THE INTIMATIONS AND SUGGESTIONS OF SUBSURFACE MEANING.
THE
study of a great literature should begin like the preparation for a royal
banquet, not without some solicitude for right conduct in the King's palace-
which is the consecration of motive- and not without recollection of that
source from which the most excellent gifts derive in their season to us all.
Surely the things of earth are profitable only in so far as they assist us
towards the things which are eternal. In this respect there are many helpers,
even as the sands of the sea. The old books help us, perhaps above most things,
and among them the old chronicles and the great antique legends. If the hand
of God is in history it is also in folklore. We can scarcely fail of our
term, since lights, both close at hand and in the unlooked-for places, kindle
everywhere about us. It is difficult to say any longer that we walk in the
Shadow of Death when the darkness is sown with stars.
Now, there are
a few legends which may be said to stand forth among the innumerable traditions
of humanity, wearing upon them the external signs and characters of some
secret or mystery within them which belongs, as it would seem, rather to
eternity than to time. They are in no sense connected with one another- unless
indeed by certain roots which are scarcely in time and place- and yet, by
a suggestion which is deeper than any suggestion of the senses, it would
appear as if each were appealing to each, one bearing testimony to another,
and all recalling all. They might be broken fragments of some primitive revelation
which, except in these legends, has passed out of written records and far
from the memory of man. The fullness of their original design may be, and
sometimes is, reconstructed from age to age, but the result bears always,
and that of necessity, the tincture of its particular period, reflecting
the first intention sometimes in a glass darkly and sometimes in a crystal
brightly, so that it is less or more, according to the mind of the age. To
the class of which I am speaking belongs the Graal Legend, which in all its
higher aspects may be included among the legends of the soul.
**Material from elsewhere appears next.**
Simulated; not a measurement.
{"formula": "CeO2", "space_group": "Fm-3m", "property": "a dopant's or impurity's charge states, levels and formation energy", "of": {"defect": "Zn on Ce's site"}, "series": ["Guests on Ce's site in CeO2 (Fm-3m)", "Zn on Ce's site in different crystals"], "results": {"r²SCAN": {"method": {"name": "r²SCAN supercell at one k-point, searched from several starting structures in PBEsol, corrected for its size, and set against HSE06's band edges, with the energies of the states that are stable or nearly so from a larger supercell of 117 atoms", "program": "VASP 6.6.1 for the supercells and the alignment of the band edges, and our DFT code for the host's permittivities, gap in HSE06 and competing phases, with our own scripts for the search, the relaxations and the size correction", "known_error": "As it's run here, against 16 measured levels of s and p elements on a site (12 in Si or Ge), this method was 0.09 eV off on average, or 7% of the gap (34% at worst), where guessing mid-gap is 31% off. That passed our mark. It gave no value for 2 more. The tests of the method as it's run here weren't blind: the calculation, and our rules for which values count, were refined after results on those cases had been seen, though nothing was fitted to them. Formation energies were checked only for 8 interstitial 3d metals in Si, and were 0.43 eV (16%) from measured ones on average, and mostly too low.", "formation_energies": "They are VASP's, all lowered by 0.07 eV, which is our DFT code's difference from it on single points at a charge of −2, each with its own elements. That is because VASP's PAW files here are lighter. At a charge of +4 the shifted energy still lies about 0.28 eV above our DFT code's."}, "values": {"host_band_gap_in_HSE06_eV": 3.63, "stable_charges": [4, 3, 2, 1, 0, -2], "transition_levels": [{"charges": "+4/+3", "above_valence_band_eV": 0.78, "below_conduction_band_eV": 2.85}, {"charges": "+3/+2", "above_valence_band_eV": 0.97, "below_conduction_band_eV": 2.66}, {"charges": "+2/+1", "above_valence_band_eV": 0.98, "below_conduction_band_eV": 2.65}, {"charges": "+1/0", "above_valence_band_eV": 1.23, "below_conduction_band_eV": 2.4}, {"charges": "0/-2", "above_valence_band_eV": 1.58, "below_conduction_band_eV": 2.05}], "formation_energy_with_fermi_level_at_valence_band_top_eV": {"+4": -0.1, "+3": 0.67, "+2": 1.64, "+1": 2.62, "0": 3.84, "-1": 5.94, "-2": 7.01}, "formation_energy_with_fermi_level_in_mid_gap_eV": 3.38, "growth_for_these_energies": {"favours_the_defect": "most", "chemical_potentials_from_elements_at_0_K_eV": {"Zn": -2.18, "Ce": -8.97}, "in_equilibrium_with": ["O₂ gas at 1000 K and 1 bar", "solid ZnO from the Materials Project"]}, "unpaired_electrons": {"+4": 2, "+3": 1, "+2": 0, "+1": 1, "0": 0, "-2": 0}, "capture_of_a_carrier": {"charge_before": 1, "captures": "electron", "zero_phonon_line_eV": 2.4, "relaxation_energy_eV": 0.82, "mean_phonon_energy_meV": 74, "huang_rhys_factor": 11.0, "classical_barrier_to_nonradiative_capture_eV": 0.77, "emission_peak_if_radiative_eV": 1.58, "emission_width_at_300_K_eV": 0.61}}, "bader_charges": {"method": "Bader's partition of r²SCAN's density in our DFT code, on VASP's structures and spins, in units of e. They are usually much smaller than formal charges.", "by_the_cell's_charge": {"+4": {"guest": 1.4, "atom_that_it_replaces": 2.41, "nearest_neighbours": [{"element": "O", "count": 5, "mean_charge": -0.86, "in_the_perfect_crystal": -1.2}]}, "+3": {"guest": 1.4, "atom_that_it_replaces": 2.41, "nearest_neighbours": [{"element": "O", "count": 5, "mean_charge": -0.91, "in_the_perfect_crystal": -1.2}]}, "+2": {"guest": 1.41, "atom_that_it_replaces": 2.41, "nearest_neighbours": [{"element": "O", "count": 5, "mean_charge": -0.97, "in_the_perfect_crystal": -1.2}]}, "+1": {"guest": 1.39, "atom_that_it_replaces": 2.41, "nearest_neighbours": [{"element": "O", "count": 5, "mean_charge": -1.04, "in_the_perfect_crystal": -1.2}]}, "0": {"guest": 1.39, "atom_that_it_replaces": 2.41, "nearest_neighbours": [{"element": "O", "count": 5, "mean_charge": -1.1, "in_the_perfect_crystal": -1.2}]}, "−2": {"guest": 1.38, "atom_that_it_replaces": 2.41, "nearest_neighbours": [{"element": "O", "count": 4, "mean_charge": -1.23, "in_the_perfect_crystal": -1.2}]}}}, "second_code": {"method": "Our DFT code repeated the stable states in r²SCAN as single points on VASP's structures and spins, with its own PAW files and its own energies of the elements. It then searched each for a lower electronic state, with the spin free and the atoms held. The structures, the band edges, any change in a larger supercell and any hydrogen-like estimate are taken from the first calculation, so those aren't checked.", "levels_above_valence_band": {"(+4/+3)": {"VASP_eV": 0.78, "dft_eV": 0.88, "difference_as_percent_of_the_gap": 3.0}, "(+3/+2)": {"VASP_eV": 0.97, "dft_eV": 1.05, "difference_as_percent_of_the_gap": 2.3}, "(+2/+1)": {"VASP_eV": 0.98, "dft_eV": 1.0, "difference_as_percent_of_the_gap": 0.4}, "(+1/0)": {"VASP_eV": 1.23, "dft_eV": 1.29, "difference_as_percent_of_the_gap": 1.8}, "(0/−2)": {"VASP_eV": 1.58, "dft_eV": 1.58, "difference_as_percent_of_the_gap": 0.1}}, "formation_energy_from_the_elements_in_mid_gap": {"VASP_eV": 10.23, "dft_eV": 10.17, "difference_as_percent": -0.6}, "search_by_charge": {"+4": "It found no state more than 0.05 eV lower.", "+3": "It found no state more than 0.05 eV lower.", "+2": "It found no state more than 0.05 eV lower.", "+1": "It found no state more than 0.05 eV lower.", "0": "It found no state more than 0.05 eV lower.", "−2": "It found no state more than 0.05 eV lower."}}, "g0w0": {"method": "Our DFT code ran G₀W₀ from r²SCAN, without spin–orbit coupling, on the host's own cell, with a k-mesh of 4×4×4, and on the defect's closed shells, with the supercell's 60 sites and one k-point. A closed shell's quasiparticle gives the level with the atoms held, and our own code corrects that for the cell's size, taking its charge as a point. VASP's energy of the relaxation that follows is added where an electron leaves, and subtracted where one arrives. A level that takes several electrons at once is the mean of its steps. These levels weren't converged in the cell's size or checked against measurements, and a d or f level can depend strongly on the functional from which G₀W₀ starts.", "host's_gap_eV": 3.35, "levels": {"(+3/+2)": {"r²SCAN's_level_as_percent_of_HSE06's_gap": 27, "G₀W₀'s_level_above_its_valence_band_eV": 0.65, "as_percent_of_its_gap": 19, "steps": [{"from_charge": 2, "to_charge": 3, "G₀W₀'s_level_with_the_atoms_held_eV": 0.2, "r²SCAN's_relaxation_energy_eV": 0.54, "change_in_a_larger_supercell_eV": -0.1}]}, "(+1/0)": {"r²SCAN's_level_as_percent_of_HSE06's_gap": 34, "G₀W₀'s_level_above_its_valence_band_eV": 1.0, "as_percent_of_its_gap": 30, "steps": [{"from_charge": 0, "to_charge": 1, "G₀W₀'s_level_with_the_atoms_held_eV": 0.32, "r²SCAN's_relaxation_energy_eV": 0.72, "change_in_a_larger_supercell_eV": -0.04}]}}}}, "HSE06": {"method": {"name": "HSE06 supercell at one k-point, with the atoms relaxed from where r²SCAN left them after a search in PBEsol, and corrected for its size, with r²SCAN's changes of energy in a larger supercell of 117 atoms", "program": "Our DFT code, after the semilocal runs in VASP 6.6.1, with our own scripts for the search, the relaxations and the size correction", "known_error": "As it's run here, against 18 measured levels of s and p elements on a site (13 in Si or Ge), this method was 0.08 eV off on average, or 9% of the gap (36% at worst), and mostly too high, where guessing mid-gap is 32% off. That passed our mark. The tests of the method as it's run here weren't blind: the calculation, and our rules for which values count, were refined after results on those cases had been seen, though nothing was fitted to them."}, "values": {"host_band_gap_eV": 3.63, "stable_charges": [4, 3, 2, 1, 0, -2], "transition_levels": [{"charges": "+4/+3", "above_valence_band_eV": 1.03, "below_conduction_band_eV": 2.6}, {"charges": "+3/+2", "above_valence_band_eV": 1.25, "below_conduction_band_eV": 2.38}, {"charges": "+2/+1", "above_valence_band_eV": 1.31, "below_conduction_band_eV": 2.32}, {"charges": "+1/0", "above_valence_band_eV": 1.46, "below_conduction_band_eV": 2.17}, {"charges": "0/-2", "above_valence_band_eV": 1.79, "below_conduction_band_eV": 1.84}], "capture_of_a_carrier": {"charge_before": 1, "captures": "electron", "zero_phonon_line_eV": 2.17, "relaxation_energy_eV": 1.15, "mean_phonon_energy_meV": 85, "huang_rhys_factor": 13.5, "classical_barrier_to_nonradiative_capture_eV": 0.23, "emission_peak_if_radiative_eV": 1.02, "emission_width_at_300_K_eV": 0.76}}}, "DD-RSH-CAM": {"method": {"name": "DD-RSH-CAM supercell at one k-point, with the atoms relaxed from where r²SCAN left them after a search in PBEsol, and corrected for its size, with r²SCAN's changes of energy in a larger supercell of 117 atoms", "program": "Our DFT code, after the semilocal runs in VASP 6.6.1, with our own scripts for the search, the relaxations and the size correction", "known_error": "As it's run here, against 16 measured levels of s and p elements on a site (13 in Si or Ge), this method was 0.10 eV off on average, or 10% of the gap (42% at worst), and mostly too high, where guessing mid-gap is 31% off. That passed our mark. It gave no value for 2 more. The tests of the method as it's run here weren't blind: the calculation, and our rules for which values count, were refined after results on those cases had been seen, though nothing was fitted to them."}, "values": {"host_band_gap_eV": 5.13, "stable_charges": [4, 3, 2, 1, 0, -2], "transition_levels": [{"charges": "+4/+3", "above_valence_band_eV": 1.49, "below_conduction_band_eV": 3.64}, {"charges": "+3/+2", "above_valence_band_eV": 1.68, "below_conduction_band_eV": 3.46}, {"charges": "+2/+1", "above_valence_band_eV": 1.68, "below_conduction_band_eV": 3.45}, {"charges": "+1/0", "above_valence_band_eV": 1.92, "below_conduction_band_eV": 3.21}, {"charges": "0/-2", "above_valence_band_eV": 2.17, "below_conduction_band_eV": 2.97}], "capture_of_a_carrier": {"charge_before": 1, "captures": "electron", "zero_phonon_line_eV": 3.21, "relaxation_energy_eV": 1.39, "mean_phonon_energy_meV": 93, "huang_rhys_factor": 15.0, "classical_barrier_to_nonradiative_capture_eV": 0.59, "emission_peak_if_radiative_eV": 1.82, "emission_width_at_300_K_eV": 0.87}}}}, "agreement": "The functionals r²SCAN, HSE06 and DD-RSH-CAM agree that this defect can turn positive (a donor level) or negative (an acceptor level), and that it is stable at a charge of +4, +3, +2, +1, 0 and −2. A level counts here however deep it is, and needn't dope the crystal. Of the levels that can be compared, (+2/+1) differs most: r²SCAN, HSE06 and DD-RSH-CAM put it 27%, 36% and 33% of the way up their gaps, and differ by 9% of the gap. These results aren't independent: the hybrids start from r²SCAN's structures and spins, or from each other's, and try no other charge, and r²SCAN takes HSE06's band edges.", "formation_energy_from_the_elements_in_mid_gap": {"about": "The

Perhaps I should
say rather that, when it is properly understood, the Graal is not a legend
but a personal history.
It will be intelligible
from this one statement that I am not putting forward a thesis for the instruction
of scholarship, which is otherwise and fully equipped, and it may be desirable
to make it plain from the beginning that my offering to the consideration
of the literature is intended for those who have either found their place
within the sanctuary of the mystic life or are at least in the outer circles.
I take up the subject where it has been left by the students of folklore
and by all that which might term itself authorized scholarship. Ut adeptis
appareat me illis parem et fratrem, I have made myself acquainted with
the criticism of the cycle and I am familiar with the cycle itself. It is
with the texts, however, that we shall be concerned, or at least more especially,
and I approach them from a new standpoint. As to thls, it win be better to
specify from the outset its various particulars as follows: (I) the appropriation
of certain myths and legends which are held to be pre-Christian in the root-matter,
and their penetration by an advanced form of Christian Symbolism carried
to a particular term; (2) the evidence of three fairly distinct sections
or schools, the diversity of which is less, however, in the fundamental part
of their subject than in the extent and mode of its development; (3) the
connexion of this mode and of that form with other schools of symbolism,
the evolution of which was going on at the same period as that of the Graal
literature; (4) the close analogy in respect of the root-matter between the
catholic literature of the Holy Graal and that which is connoted by the term
Mysticism; (5) the traces through Graal romance and other coincident literatures
of a hidden school in Christianity which, because it is an expression that
has been used for over a century, I shall continue to call the Secret Church,
though it predicates an instituted office that, I think, scarcely belongs
to the unmanifested company with which it will be seen that I am concerned.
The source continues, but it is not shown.